Editorial: Another Body Blow

Author: 
11 May 2004
Publication Date: 
Tue, 2004-05-11 03:00

President Bush continues to slam one door after the other not only in the face of the Palestinians but also at whatever peace prospects remain. In expressing skepticism about an independent Palestinian state by 2005, he has administered the Palestinians one more body blow and might in fact be looking for the ultimate knockout.

The president based his judgment on the fact that two years ago the creation of a Palestinian state in 2005 seemed tenable but now things have changed. In fact, even two years ago, the situation was anything but rosy. Bush ought to be reminded that the uprising was then in full swing. The Oslo Accords, upon which so many hopes were built, had all but crumbled. First Tenet and then Mitchell made plans which ended in no progress made. Yet a viable Palestinian state was, then and now, the cornerstone of any just Middle East peace plan.

President Bush is wrong. A state in 2005 is more than realistic. The accords of Wye River, Camp David, Sharm El-Sheikh, all called for a state. Of course, a state cannot happen while Ariel Sharon continues to come up with unilateral disengagement plans and while Bush continues to support him and his machinations. But the big change that sent Palestinians reeling last month was the US president’s unprecedented backing for Israel’s retention of some large West Bank settlements because “realities on the ground” had altered. At a stroke, Bush ripped up his own road map and undid almost four decades of American policy.

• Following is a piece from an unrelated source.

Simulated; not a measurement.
{"formula": "HfVO4", "space_group": "P2/c", "property": "Raman spectrum", "method": {"name": "harmonic modes at Γ, from force constants by displacements in r²SCAN+U", "program": "The DFT code, with our own scripts for the modes and their symmetries", "known_error": "In our tests on 11 magnets with a gap, ten of them with a U, half of 62 measured Raman lines were met within 1.2%, and nine in ten within 3.8%."}, "notes": ["Only a few kinds of bond are examined in naming a mode's motion, so it may also stretch others.", "Scattering by magnons is left out.", "The values leave out spin–orbit coupling.", "The remaining notes are on the crystal's structure and ground state.", "r²SCAN+U can choose the wrong magnetic order, or give one to a crystal that really has none.", "A U can give moments to a compound with one d electron that really has none, as it does the metal SrVO₃, and VO₂, whose ions really pair."], "values": {"lines_allowed_by_symmetry": 18, "strongest_line_cm-1": null, "strongest_line_percent_of_area": null, "strongest_line_efficiency_1e-9_per_cm_per_sr": null, "total_efficiency_1e-9_per_cm_per_sr": null, "lines": [{"frequency_cm-1": 115, "symmetry": "Bg", "kinetic_energy_and_motion": "Hf 95%"}, {"frequency_cm-1": 133, "symmetry": "Bg", "kinetic_energy_and_motion": "Hf 88%"}, {"frequency_cm-1": 146, "symmetry": "Ag", "kinetic_energy_and_motion": "Hf 85%"}, {"frequency_cm-1": 215, "symmetry": "Ag", "kinetic_energy_and_motion": "O 85%"}, {"frequency_cm-1": 250, "symmetry": "Bg", "kinetic_energy_and_motion": "O 80%, V 20%"}, {"frequency_cm-1": 265, "symmetry": "Bg", "kinetic_energy_and_motion": "V 86%"}, {"frequency_cm-1": 320, "symmetry": "Ag", "kinetic_energy_and_motion": "O 98%"}, {"frequency_cm-1": 355, "symmetry": "Ag", "kinetic_energy_and_motion": "V 61%, O 32%"}, {"frequency_cm-1": 381, "symmetry": "Bg", "kinetic_energy_and_motion": "V 59%, O 28%"}, {"frequency_cm-1": 420, "symmetry": "Bg", "kinetic_energy_and_motion": "O 97%"}, {"frequency_cm-1": 439, "symmetry": "Ag", "kinetic_energy_and_motion": "O 97%; stretches V–O"}, {"frequency_cm-1": 484, "symmetry": "Bg", "kinetic_energy_and_motion": "O 94%"}, {"frequency_cm-1": 522, "symmetry": "Bg", "kinetic_energy_and_motion": "O 98%"}, {"frequency_cm-1": 524, "symmetry": "Ag", "kinetic_energy_and_motion": "O 98%"}, {"frequency_cm-1": 659, "symmetry": "Bg", "kinetic_energy_and_motion": "O 93%; stretches V–O"}, {"frequency_cm-1": 664, "symmetry": "Ag", "kinetic_energy_and_motion": "O 92%; stretches V–O"}, {"frequency_cm-1": 716, "symmetry": "Bg", "kinetic_energy_and_motion": "O 93%; stretches V–O"}, {"frequency_cm-1": 792, "symmetry": "Ag", "kinetic_energy_and_motion": "O 95%; stretches V–O"}], "optical_modes_by_where_symmetry_allows_them": {"Raman": "8Ag + 10Bg", "infrared": "7Au + 8Bu"}}, "structure": {"cell": {"a": 4.852, "b": 5.116, "c": 5.002, "beta": 96.78}, "sites": [["Hf", "2e", 0, 0.2389, 0.25], ["V", "2f", 0.5, 0.6985, 0.25], ["O", "4g", 0.2365, 0.0789, 0.5948], ["O", "4g", 0.2527, 0.4359, 0.9822]], "relaxed_in": "r²SCAN+U (U = 1 eV on V)", "starting_structure": "a calculated one from the Alexandria database"}, "ground_state": {"method": "r²SCAN+U", "program": "dft", "energy_above_hull_meV_per_atom": 13, "magnetic_order": "antiferromagnetic"}, "notes_on_the_results": {"notes": ["The lines' areas aren't calculated. The DFT code gives a magnet's only in a GGA, and in PBEsol without a U this one has no gap, or almost none.", "A separate calculation of its harmonic spectrum, by frozen waves, found no imaginary mode at its own wavevectors."]}, "run_times": {"this_property": ["r²SCAN+U finite-difference Γ-point phonons with their ground state (24 atoms, 90 k-points, spin-polarised): 18 min on 16 vCPUs (AMD EPYC).", "PBEsol single point (24 atoms, 40 k-points, spin-polarised): 25 s on 4 vCPUs (Intel Xeon).", "Together these used 4.8 vCPU-hours."]}}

Israel is willing to consider every sort of peace plan, as long as it is unacceptable to the Palestinians, as long as it enables the occupation to be ever more entrenched, as long as it can be a pretext to kill hundreds of Palestinians and as long as a Palestinian state never sees the light of day. That is what Sharon’s procrastination aims at. An American administration should not think along lines that are in any way similar. Bush’s road map said a Palestinian state — with all its territory intact — would be born next year. If credibility is still coveted by this administration, its president should do his utmost to see that the deadline is met and the pledge kept. Bush cannot in one breath claim that the United States is still committed to the road map and then, in the next, give Sharon the concessions he wants so that a Palestinian state on all its rightful land can never materialize. He cannot come up with a lame admission that the date for a Palestinian state “has slipped”.

This is not the time to back away or delay. A state the Palestinians can call home has always been their ultimate objective and aspiration. For that they have fought and died for over half a century. To trample on this inalienable right, on what makes them the people they are, is to kill them without firing a shot.